WORK TO BE COMPLETED ▸
Could you reproduce, exactly and alone, the lines running from the one with "relative energy vs." to the end of the data below?

EXERCISE INPUTS ▸
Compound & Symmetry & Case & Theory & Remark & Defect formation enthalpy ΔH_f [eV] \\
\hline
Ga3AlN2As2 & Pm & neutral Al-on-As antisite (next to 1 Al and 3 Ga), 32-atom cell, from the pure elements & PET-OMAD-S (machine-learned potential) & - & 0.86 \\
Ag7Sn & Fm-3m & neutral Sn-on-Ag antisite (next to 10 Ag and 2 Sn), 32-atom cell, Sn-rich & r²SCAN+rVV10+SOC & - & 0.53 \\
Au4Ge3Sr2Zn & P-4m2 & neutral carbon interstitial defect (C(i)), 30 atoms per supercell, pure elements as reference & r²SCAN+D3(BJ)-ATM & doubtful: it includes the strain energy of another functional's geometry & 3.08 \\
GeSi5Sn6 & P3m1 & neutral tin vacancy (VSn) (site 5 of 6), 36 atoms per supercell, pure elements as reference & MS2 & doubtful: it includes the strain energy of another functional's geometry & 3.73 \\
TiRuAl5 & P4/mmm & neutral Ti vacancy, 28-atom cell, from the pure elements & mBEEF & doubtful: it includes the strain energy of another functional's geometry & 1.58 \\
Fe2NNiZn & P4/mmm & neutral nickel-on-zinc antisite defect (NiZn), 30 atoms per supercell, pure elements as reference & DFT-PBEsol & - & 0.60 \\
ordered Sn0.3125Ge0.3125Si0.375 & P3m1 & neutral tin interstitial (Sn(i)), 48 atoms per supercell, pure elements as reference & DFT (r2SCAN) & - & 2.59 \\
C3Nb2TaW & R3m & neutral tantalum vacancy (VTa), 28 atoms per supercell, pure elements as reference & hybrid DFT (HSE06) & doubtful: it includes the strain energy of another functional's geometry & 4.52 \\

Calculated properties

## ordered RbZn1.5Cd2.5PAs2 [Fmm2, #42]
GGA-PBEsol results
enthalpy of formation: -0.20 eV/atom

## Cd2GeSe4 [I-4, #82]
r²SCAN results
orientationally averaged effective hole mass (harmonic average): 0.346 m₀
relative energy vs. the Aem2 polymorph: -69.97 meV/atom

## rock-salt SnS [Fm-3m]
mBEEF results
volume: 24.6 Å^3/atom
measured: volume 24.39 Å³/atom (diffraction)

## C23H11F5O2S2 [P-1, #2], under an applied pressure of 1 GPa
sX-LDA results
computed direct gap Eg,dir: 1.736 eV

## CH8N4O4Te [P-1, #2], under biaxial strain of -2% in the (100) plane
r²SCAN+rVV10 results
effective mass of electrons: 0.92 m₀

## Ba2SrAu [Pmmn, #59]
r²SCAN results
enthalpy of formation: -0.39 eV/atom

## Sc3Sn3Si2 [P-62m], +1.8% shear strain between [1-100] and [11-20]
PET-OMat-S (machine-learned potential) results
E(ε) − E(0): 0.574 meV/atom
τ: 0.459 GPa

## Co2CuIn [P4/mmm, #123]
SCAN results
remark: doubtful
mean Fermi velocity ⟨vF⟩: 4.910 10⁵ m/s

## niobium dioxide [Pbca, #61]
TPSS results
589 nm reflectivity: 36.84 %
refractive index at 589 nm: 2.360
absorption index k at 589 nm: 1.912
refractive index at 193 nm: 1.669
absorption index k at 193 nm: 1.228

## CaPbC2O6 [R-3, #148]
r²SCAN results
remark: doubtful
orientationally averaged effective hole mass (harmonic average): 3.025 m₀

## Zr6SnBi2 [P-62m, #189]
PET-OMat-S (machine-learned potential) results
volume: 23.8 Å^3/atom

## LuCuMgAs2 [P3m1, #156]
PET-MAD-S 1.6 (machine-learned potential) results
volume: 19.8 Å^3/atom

TASK RESPONSE ▸
relative energy vs. the Aem2 polymorph: -69.97 meV/atom

## rock-salt SnS [Fm-3m]
mBEEF results
volume: 24.6 Å^3/atom
measured: volume 24.39 Å³/atom (diffraction)

## C23H11F5O2S2 [P-1, #2], under an applied pressure of 1 GPa
sX-LDA results
computed direct gap Eg,dir: 1.736 eV

## CH8N4O4Te [P-1, #2], under biaxial strain of -2% in the (100) plane
r²SCAN+rVV10 results
effective mass of electrons: 0.92 m₀

## Ba2SrAu [Pmmn, #59]
r²SCAN results
enthalpy of formation: -0.39 eV/atom

## Sc3Sn3Si2 [P-62m], +1.8% shear strain between [1-100] and [11-20]
PET-OMat-S (machine-learned potential) results
E(ε) − E(0): 0.574 meV/atom
τ: 0.459 GPa

## Co2CuIn [P4/mmm, #123]
SCAN results
remark: doubtful
mean Fermi velocity ⟨vF⟩: 4.910 10⁵ m/s

## niobium dioxide [Pbca, #61]
TPSS results
589 nm reflectivity: 36.84 %
refractive index at 589 nm: 2.360
absorption index k at 589 nm: 1.912
refractive index at 193 nm: 1.669
absorption index k at 193 nm: 1.228

## CaPbC2O6 [R-3, #148]
r²SCAN results
remark: doubtful
orientationally averaged effective hole mass (harmonic average): 3.025 m₀

## Zr6SnBi2 [P-62m, #189]
PET-OMat-S (machine-learned potential) results
volume: 23.8 Å^3/atom

## LuCuMgAs2 [P3m1, #156]
PET-MAD-S 1.6 (machine-learned potential) results
volume: 19.8 Å^3/atom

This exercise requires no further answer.